*PASSAGE PROVIDED:*
>>

ISSN: 2692-5206, Impact Factor: 12,23

American Academic publishers, volume 05, issue 04,2025

Journal:

https://www.academicpublishers.org/journals/index.php/ijai

page 1585

ACCOUNTING FOR RECEIVABLES AND PAYABLES: INTERNATIONAL

PRACTICES AND TRENDS

Asraqulova Azizakhon Khasanovna

Lecturer at Kokand Railway College, Uzbekistan

Abstract:

This article analyzes the accounting system for receivables and payables, their

presentation in financial statements, compliance with international accounting standards, and

their impact on effective financial management. Furthermore, the comparison between

advanced international practices and national approaches is provided, along with

recommendations for improvement.

Keywords:

accounts receivable, accounts payable, IFRS, financial reporting, accounting,

assets, liabilities.

Introduction

Receivables and payables are among the primary indicators of a business entity’s financial

position. Proper accounting and management of these items not only ensure liquidity but also

reflect the level of trust the company holds among investors and stakeholders. Accounting in

accordance with International Financial Reporting Standards (IFRS) is an integral part of

global economic integration.

Nature and Types of Receivables and Payables

Accounts receivable represent funds owed to a company by third parties for goods sold or

services rendered. In financial reporting, these are classified as current assets.
Accounts payable refer to a company’s obligations to suppliers or service providers, whether

due or overdue, and are classified as current liabilities.

IFRS Approaches to Receivables and Payables

IFRS 9 and IFRS 15 play a critical role in the recognition and measurement of receivables:
IFRS 15 requires revenue to be recognized based on contracts with customers, thereby

forming the basis for receivables.
IFRS 9 introduces the Expected Credit Loss (ECL) model for financial assets, including

receivables, which must be assessed for potential losses.
Payables are recognized as liabilities under IFRS and must be reported based on contractual

obligations.

<<

Using the article on receivables and payables, mark each statement yes or no and quote the words that decide it: (a) accounts receivable are classified as current assets; (b) IFRS 15 introduces the Expected Credit Loss model; (c) accounts payable are classified as long-term liabilities.

*RAW DATA:*
>>

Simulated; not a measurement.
{"formula": "RbYCdCl6", "space_group": "P-31c", "property": "orbital make-up of the electronic states", "method": {"name": "r²SCAN+rVV10, with Löwdin's projections of the states", "program": "our DFT code", "known_error": "In our tests on 61 crystals, our DFT code and VASP agreed within 0.05 eV on a centre and 1 point on a share nine times in ten, but another choice of orbitals often changes a share by 10 to 60% of itself, and typically moves a centre by 0.1 eV, or by 0.3 for an early metal's d and 0.7 for a metal's p."}, "notes": ["Our DFT code projects the states on free atoms' orbitals, made orthogonal by Löwdin's method, and our own script averages over energy, so counts and shares are approximate.", "A shell's centre is the mean energy of the middle 80% of its filled states, over all its element's atoms, and its marks are the means around their 10% and 90% points. Its count includes its share of the bonds, so a formally empty shell has one too.", "In our tests against measurement (in arXiv:1505.05245 and arXiv:2007.11150), r²SCAN put the d states of Zn and Cd 1.6 to 3.2 eV too high.", "Energies are from the valence-band top, and states are counted down to −17 eV. A shell may have gaps between its marks, so its centre is a mean and needn't be a level. Weight in a distant band can pull a mark far out, and the centre too.", "The shares of the highest filled and the lowest empty state are means over any states that are degenerate with them. Those within 0.3 eV can differ, since a flatter band nearby can outweigh that state.", "The d shell of Y is wide enough to take in part of the neighbours' states, so its weight in the filled states can be too high.", "These states are calculated without spin–orbit coupling, which would split Rb 4p.", "The remaining notes are on the crystal's structure and ground state.", "The gap of a halide in r²SCAN+rVV10 is typically 25 to 35% too narrow, by our tests."], "caution": "Some of these results are doubtful; see the notes after them.", "values": {"filled_shells": {"Rb 4p": {"electrons_per_atom": 6.0, "centre_eV": -8.08, "lower_mark_eV": -8.1, "upper_mark_eV": -8.0}, "Y 4d": {"electrons_per_atom": 1.6, "centre_eV": null, "lower_mark_eV": null, "upper_mark_eV": -0.8}, "Cd 4d": {"electrons_per_atom": 10.0, "centre_eV": -6.14, "lower_mark_eV": -6.2, "upper_mark_eV": -5.7}, "Cl 3p": {"electrons_per_atom": 5.6, "centre_eV": -1.05, "lower_mark_eV": -2.2, "upper_mark_eV": -0.2}}, "shares_within_0.3_eV_of_the_valence_band_top_percent": {"Cl 3p": 95, "Cd 4d": 4, "the rest": 1}, "shares_within_0.3_eV_of_the_conduction_band_bottom_percent": {"Y 4d": 35, "Cl 3p": 10, "the rest": 55}, "shares_of_the_highest_filled_state_percent": {"Cl 3p": 95, "Cd 4d": 5, "the rest": 1}, "shares_of_the_lowest_empty_state_percent": {"Y 4d": 22, "Cl 3p": 8, "the rest": 70}}, "structure": {"cell": {"a": 6.864, "c": 13.908}, "sites": [["Rb", "2b", 0, 0, 0], ["Y", "2c", "1/3", "2/3", 0.25], ["Cd", "2d", "2/3", "1/3", 0.25], ["Cl", "12i", -0.001, 0.375, 0.1408]], "relaxed_in": "r²SCAN+rVV10", "starting_structure": "a calculated one from the Alexandria database"}, "ground_state": {"method": "r²SCAN+rVV10", "program": "our DFT code", "energy_above_hull_meV_per_atom": 32, "magnetic_order": "none"}, "notes_on_the_results": {"notes": ["Part of Y 4d lies far down, among the s bands, which pull its lower mark down to −13.3 eV, and can pull its centre too, which comes out at −3.23 eV, so neither is given as a value.", "The highest energy at which Rb 4p holds most of the states is −8.03 eV, and the next band begins 1.75 eV above that.", "The rest of the states lies in shells that aren't named, such as most elements' outer s, or in no orbital, as between the atoms. At the conduction-band bottom it is so large that the named shells are a poor description. Most metals' empty p shells aren't projected on, so their neighbours' counts and shares take in part of that weight."]}, "run_times": {"this_property": ["Our DFT code, r²SCAN+rVV10 single point with density of states (18 atoms, 75 k-points, 400-point k-mesh for the density of states): 28 s on 16 vCPUs (Intel Xeon)."]}}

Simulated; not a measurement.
{"formula": "Ca3Ag2In4", "space_group": "C2/m", "property": "relaxed structure and formation energy", "method": {"name": "r²SCAN", "program": "dft", "known_error": "On alloys and other crystals with few anions or none in our tests, it missed measured formation enthalpies by 0.05 eV per atom and volumes by 1.5% on average. Its competing phases and elements may have used any of our builds. Put on one zero, their energies agreed within 0.13 meV per atom in nine of ten, but about one magnetic run in fifty ended in another state."}, "notes": ["A learned potential took the relaxation's first steps, and DFT finished it. No distortion of lower symmetry was looked for, except any that an order of spins or orbitals brings, so the crystal may be unstable against one.", "The hull is built from a list of measured and predicted phases of these elements, in the same method. Most of those were relaxed by a learned potential and then loosely by DFT, which in a few left the potential's cell as it was.", "In our tests the cohesive energies of 22 transition metals missed by 0.4 eV per atom on average, and a compound carries its elements' errors in proportion.", "The states at the Fermi level are averaged over about 0.1 eV.", "A label such as Ca1 counts that element's sites, in the structure's order.", "The formation energy is relative to fcc Ca, fcc Ag and tetragonal In.", "Our list of phases has no other structure of this formula, so none was compared."], "values": {"formation_energy_eV_per_atom": -0.499, "energy_above_hull_meV_per_atom": 2, "cohesive_energy_eV_per_atom": 2.9, "band_gap_eV": 0.0, "states_at_fermi_level_per_eV_per_atom": 0.38, "unenhanced_sommerfeld_coefficient_mJ_per_K2_per_mol_of_atoms": 0.89, "density_g_per_cm3": 5.74, "volume_Å3_per_atom": 25.55, "magnetic_order": "none", "dimensions_of_bonding": 3, "is_polar": false, "nearest_neighbours_Å": {"Ag–In": 2.8, "Ca–In": 3.24, "Ca–Ag": 3.25}, "neighbours": {"Ca1": "8 In (2 at 3.24, 2 at 3.35 and 4 at 3.45 Å), 4 Ag at 3.27 Å and 2 Ca at 3.73 Å", "Ca2": "4 Ag (1 at 3.25, 2 at 3.37 and 1 at 3.53 Å), 8 In at 3.32 to 3.84 Å and 2 Ca at 3.73 and 3.80 Å", "Ag": "3 In (2 at 2.80 and 1 at 2.82 Å) and 6 Ca at 3.25 to 3.53 Å", "In1": "2 Ag at 2.80 Å, 2 In at 2.88 and 3.16 Å and 6 Ca at 3.24 to 3.46 Å", "In2": "1 Ag at 2.82 Å, 3 In (2 at 2.92 and 1 at 3.16 Å) and 6 Ca at 3.35 to 3.84 Å [1 more Ag at 3.73 Å]"}, "lowest_mixture_of_other_formulas": [{"formula": "CaAgIn", "space_group": "Pnma", "share_of_atoms": 0.667, "formation_energy_eV_per_atom": -0.455, "structure_is_by_analogy": true}, {"formula": "CaIn2", "space_group": "P6_3/mmc", "share_of_atoms": 0.333, "formation_energy_eV_per_atom": -0.594, "structure_is_from": "the Materials Project"}], "energy_above_that_mixture_meV_per_atom": 2}, "structure": {"cell": {"a": 11.287, "b": 4.837, "c": 9.3, "beta": 115.08}, "sites": [["Ca", "2a", 0, 0, 0], ["Ca", "4i", 0.3199, 0, 0.3569], ["Ag", "4i", 0.409, 0, 0.738], ["In", "4i", 0.0228, 0, 0.3591], ["In", "4i", 0.2619, 0, 0.9189]], "relaxed_in": "r²SCAN", "before_relaxation": {"source": "a calculated one from the Alexandria database", "space_group": "C2/m", "cell": {"a": 11.318, "b": 4.892, "c": 9.361, "beta": 115.77}, "sites": [["Ca", "2a", 0, 0, 0], ["Ca", "4i", 0.3205, 0, 0.355], ["Ag", "4i", 0.4099, 0, 0.7381], ["In", "4i", 0.0249, 0, 0.361], ["In", "4i", 0.2658, 0, 0.9222]]}}, "notes_on_the_results": {"notes": ["The relaxed crystal is itself among the listed phases, one from Alexandria.", "No moments survive from a start with parallel spins."]}, "run_times": {"relaxation_and_ground_state": ["The learned potential PET-MAD, first guess at the structure, which DFT may not use (9 atoms): 14 s on 4 vCPUs (AMD EPYC).", "r²SCAN single point, 2 runs (9 atoms): 10 s (144 k-points, light settings) and 17 s (50 k-points, spin-polarised) on 4 vCPUs (AMD EPYC).", "r²SCAN single point, 2 runs (9 atoms): 8 s (144 k-points, spin-polarised, light settings) and 14 s (400 k-points) on 16 vCPUs (AMD EPYC).", "r²SCAN relaxation (9 atoms, 192 k-points, 5 steps): 13 s on 16 vCPUs (AMD EPYC).", "r²SCAN single point with band energies (9 atoms, 192 k-points, bands at 298 k-points): 11 s on 16 vCPUs (AMD EPYC).", "Together these used 15 vCPU-minutes."]}}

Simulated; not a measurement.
{"formula": "Rb2Ni3NpS6", "space_group": "Fmmm", "property": "magnetic ground state among collinear orders", "method": {"name": "r²SCAN", "program": "dft", "known_error": "On compounds of Ce, Yb and the actinides in our tests, it told rightly whether a magnet has a net moment or is an antiferromagnet in 29 of 41, and gave moments to 30 of 43 that have no magnetic order."}, "notes": ["The moments are spins alone, and a site's is that within a sphere whose radius is about 0.4 of its atom's shortest bond.", "The values with spin–orbit coupling rest on a further run, with no atom moved and the spins started along c. All the others leave it out. A small change in an actinide's spin doesn't show that the coupling matters little.", "A partly filled 5f shell has several states in r²SCAN, and a calculation can end in one that is up to 0.1 eV per atom above the lowest, with another gap and another ranking of the magnetic orders.", "The moments on neptunium are the spins alone, without the orbital moment, which opposes the spin and is usually as large or larger. The real moments on neptunium, and their order, may be quite different, or they may vanish.", "r²SCAN puts the filled 5f levels of neptunium too high and the empty ones too low, so the real gap may be much wider than r²SCAN's."], "caution": "Some of these results are doubtful; see the notes after them.", "structure": {"cell": {"a": 9.477, "b": 14.446, "c": 16.547}, "sites": [["Rb", "8f", 0.25, 0.25, 0.25], ["Rb", "8h", 0, 0.2077, 0], ["Ni", "8g", 0.3133, 0, 0], ["Ni", "16n", 0.1562, 0, 0.1517], ["Np", "8i", 0, 0, 0.3317], ["S", "16m", 0, 0.1033, 0.1924], ["S", "32p", 0.2022, 0.104, 0.4033]], "relaxed_in": "r²SCAN", "starting_structure": "a guess, made by putting other elements into another crystal's structure, and relaxing or resizing it with learned potentials"}, "values": {"magnetic_order": "ferromagnetic", "kind_of_order_is_decided_in_this_method": false, "net_moment_μB_per_formula_unit": 3.0, "magnetisation_T": 0.12, "site_moments_μB": {"Np": 2.93}, "with_spin_orbit": {"sizes_of_spin_moments_μB": {"Np": 2.76}, "net_spin_moment_μB_per_formula_unit": 2.87}, "without_it_on_the_same_k_points": {"sizes_of_spin_moments_μB": {"Np": 2.93}, "net_spin_moment_μB_per_formula_unit": 3.0}, "list_of_orders_from_another_structure_or_filling": [{"order": "spins opposed in none of the Np–Np pairs at 5.39 Å, half at 5.54 Å and half at 7.77 Å", "energy_meV_per_magnetic_atom": -31}, {"order": "spins opposed in all of the Np–Np pairs at 5.39 Å, half at 5.54 Å and half at 7.77 Å", "energy_meV_per_magnetic_atom": -27}, {"order": "spins opposed in all of the Np–Np pairs at 5.39 Å, all at 5.54 Å and none at 7.77 Å", "energy_meV_per_magnetic_atom": -21}, {"order": "spins opposed in all of the Np–Np pairs at 5.39 Å, all at 5.54 Å and all at 7.77 Å", "energy_meV_per_magnetic_atom": -21}, {"order": "parallel spins", "energy_meV_per_magnetic_atom": 0}]}, "ground_state": {"method": "r²SCAN", "program": "dft", "energy_above_hull_meV_per_atom": 6}, "notes_on_the_results": {"notes": ["By their coarse meshes of k-points, the list's energies can be several meV off.", "The magnetic order is undecided, since an order that lay near or below parallel spins in rougher runs has no final run on this structure. The values are for the lowest that has one.", "This is the lowest state found from 11 collinear starts. The list's distances and energies, per Np, are from rougher runs with fewer k-points, on the structure to which parallel spins first relaxed. With the two compared states relaxed and with the full k-points, the best other state lies 6.2 meV per Np higher. The list leaves out further states, from −1.6 up.", "Parallel spins gain 75 meV per Np by a distortion that changes the crystal's symmetry, to which an opposed order led. Much of that gain may come from another filling of the f orbitals, and not from the atoms' moves.", "A distortion to a lower symmetry shifts atoms by up to 0.04 Å, which is averaged out in the structure that is given.", "Another order, which lay 27 meV per Np below parallel spins in the rougher runs, has no final run on this state's structure. So their lead may be smaller.", "The list is from before parallel spins gained 75 meV per Np, so its differences hold much of that gain, and aren't couplings of the spins."]}}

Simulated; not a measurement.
{"formula": "Rb2Zn(H2P2O7)2·2H2O", "space_group": "P-1", "property": "electronic permittivity and Born charges", "method": {"name": "HSE06 perturbation theory, with the ions held, on the structure from r²SCAN", "program": "dft", "known_error": "In our tests of HSE06 on 19 crystals without moments, the electronic permittivity was typically 2% from the measured one, and at worst 35% too low, but no tested crystal was molecular or hydrogen-bonded."}, "notes": ["The indices and the reflectance, at normal incidence, hold well below the gap and above the vibrations, and the polarisability is by Clausius and Mossotti's relation. A single permittivity is a mean over directions, and the single index and the reflectance follow from the mean electronic permittivity. The principal indices are listed lowest first, and the birefringence is their spread.", "Tensors have x along a and y in the plane of a and b, and a Born tensor is that of the atom at its site's listed position, with a row for each direction of the field. An element's sites are numbered in the structure's order.", "The structure's stability wasn't tested in HSE06.", "The remaining notes are on the crystal's structure and ground state.", "The gap in r²SCAN is typically 20 to 30% too narrow, by our tests."], "values": {"electronic_permittivity": 2.27, "refractive_index": 1.51, "principal_refractive_indices": [1.494, 1.5, 1.527], "birefringence": 0.033, "reflectance_below_the_gap": 0.041, "electronic_polarisability_Å3_per_formula_unit": 26.3, "electronic_permittivity_tensor": [[2.3, 0.02, 0.04], [0.02, 2.24, 0], [0.04, 0, 2.27]], "born_charges_e": [{"site": "Rb", "mean": 1.27, "tensor": [[1.3, -0.07, 0.03], [-0.07, 1.27, 0.03], [0.04, 0, 1.24]]}, {"site": "Zn", "mean": 2.33, "tensor": [[2.09, 0.08, 0.09], [0.02, 2.61, 0.29], [0.12, 0.2, 2.3]]}, {"site": "H1", "mean": 0.59, "tensor": [[0.53, 0.27, 0.1], [0.36, 0.91, 0.19], [0.09, 0.13, 0.31]]}, {"site": "H2", "mean": 0.62, "tensor": [[0.32, 0, 0.08], [-0.03, 0.35, 0.15], [-0.03, 0.28, 1.19]]}, {"site": "H3", "mean": 0.81, "tensor": [[0.41, -0.07, 0.3], [-0.22, 0.44, -0.65], [0.4, -0.21, 1.57]]}, {"site": "H4", "mean": 0.91, "tensor": [[1.96, 0.67, 0.06], [0.36, 0.44, 0.02], [-0.02, -0.02, 0.32]]}, {"site": "P1", "mean": 3.29, "tensor": [[3.65, -0.14, 0.21], [0.04, 3.08, 0.14], [0.29, -0.28, 3.15]]}, {"site": "P2", "mean": 3.33, "tensor": [[3.51, -0.19, -0.14], [0, 3.44, -0.21], [-0.19, -0.1, 3.03]]}, {"site": "O1", "mean": -1.13, "tensor": [[-0.85, -0.14, -0.13], [-0.14, -1.22, -0.03], [-0.06, -0.09, -1.33]]}, {"site": "O2", "mean": -1.66, "tensor": [[-2.88, 0.41, -0.04], [0.35, -0.96, -0.02], [-0.07, 0.01, -1.13]]}, {"site": "O3", "mean": -1.51, "tensor": [[-1.38, -0.17, -0.24], [-0.23, -1.66, -0.56], [-0.25, -0.4, -1.5]]}, {"site": "O4", "mean": -1.64, "tensor": [[-2.04, -0.1, -0.64], [-0.06, -1.01, 0.03], [-0.44, 0.11, -1.87]]}, {"site": "O5", "mean": -1.42, "tensor": [[-1.05, -0.25, -0.06], [-0.15, -1.61, 0.66], [-0.12, 0.55, -1.62]]}, {"site": "O6", "mean": -1.62, "tensor": [[-1.16, 0.02, -0.17], [-0.08, -2.07, 0.61], [-0.14, 0.42, -1.63]]}, {"site": "O7", "mean": -1.49, "tensor": [[-1.27, 0.03, 0.02], [0.04, -1.83, -0.52], [0.01, -0.51, -1.36]]}, {"site": "O8", "mean": -1.5, "tensor": [[-2.09, -0.32, 0.58], [-0.19, -0.89, 0.02], [0.43, 0.01, -1.52]]}]}, "structure": {"cell": {"a": 6.93, "b": 7.382, "c": 7.735, "alpha": 81.46, "beta": 70.85, "gamma": 85.33}, "sites": [["Rb", "2i", 0.4023, 0.7777, 0.2084], ["Zn", "1a", 0, 0, 0], ["H", "2i", 0.1163, 0.3208, 0.7902], ["H", "2i", 0.1208, 0.1861, 0.6478], ["H", "2i", 0.2369, 0.4639, 0.0424], ["H", "2i", 0.4239, 0.2338, 0.4176], ["P", "2i", 0.1551, 0.2324, 0.2576], ["P", "2i", 0.2616, 0.6951, 0.7457], ["O", "2i", 0.0537, 0.2125, 0.7747], ["O", "2i", 0.0864, 0.7339, 0.6475], ["O", "2i", 0.1908, 0.1147, 0.1064], ["O", "2i", 0.2345, 0.1562, 0.4134], ["O", "2i", 0.2462, 0.4255, 0.1724], ["O", "2i", 0.2373, 0.5015, 0.8444], ["O", "2i", 0.2537, 0.8418, 0.8633], ["O", "2i", 0.4533, 0.7084, 0.5691]], "relaxed_in": "r²SCAN", "starting_structure": "a calculated one from the Materials Project"}, "ground_state": {"method": "r²SCAN", "program": "dft", "energy_above_hull_meV_per_atom": 0, "magnetic_order": "none"}, "run_times": {"this_property": ["HSE06 single point (31 atoms, 8 k-points): 21 s on 16 vCPUs (Intel Xeon).", "HSE06 DFPT permittivity and Born charges with their ground state (31 atoms, 8 k-points, further k-points of its own for the field's response): 99 s on 16 vCPUs (Intel Xeon).", "Together these used 32 vCPU-minutes."]}}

<<

*SOLUTION:*
(a) Yes: "In financial reporting, these are classified as current assets."
(b) No: "IFRS 9 introduces the Expected Credit Loss (ECL) model for financial assets"
(c) No: "are classified as current liabilities"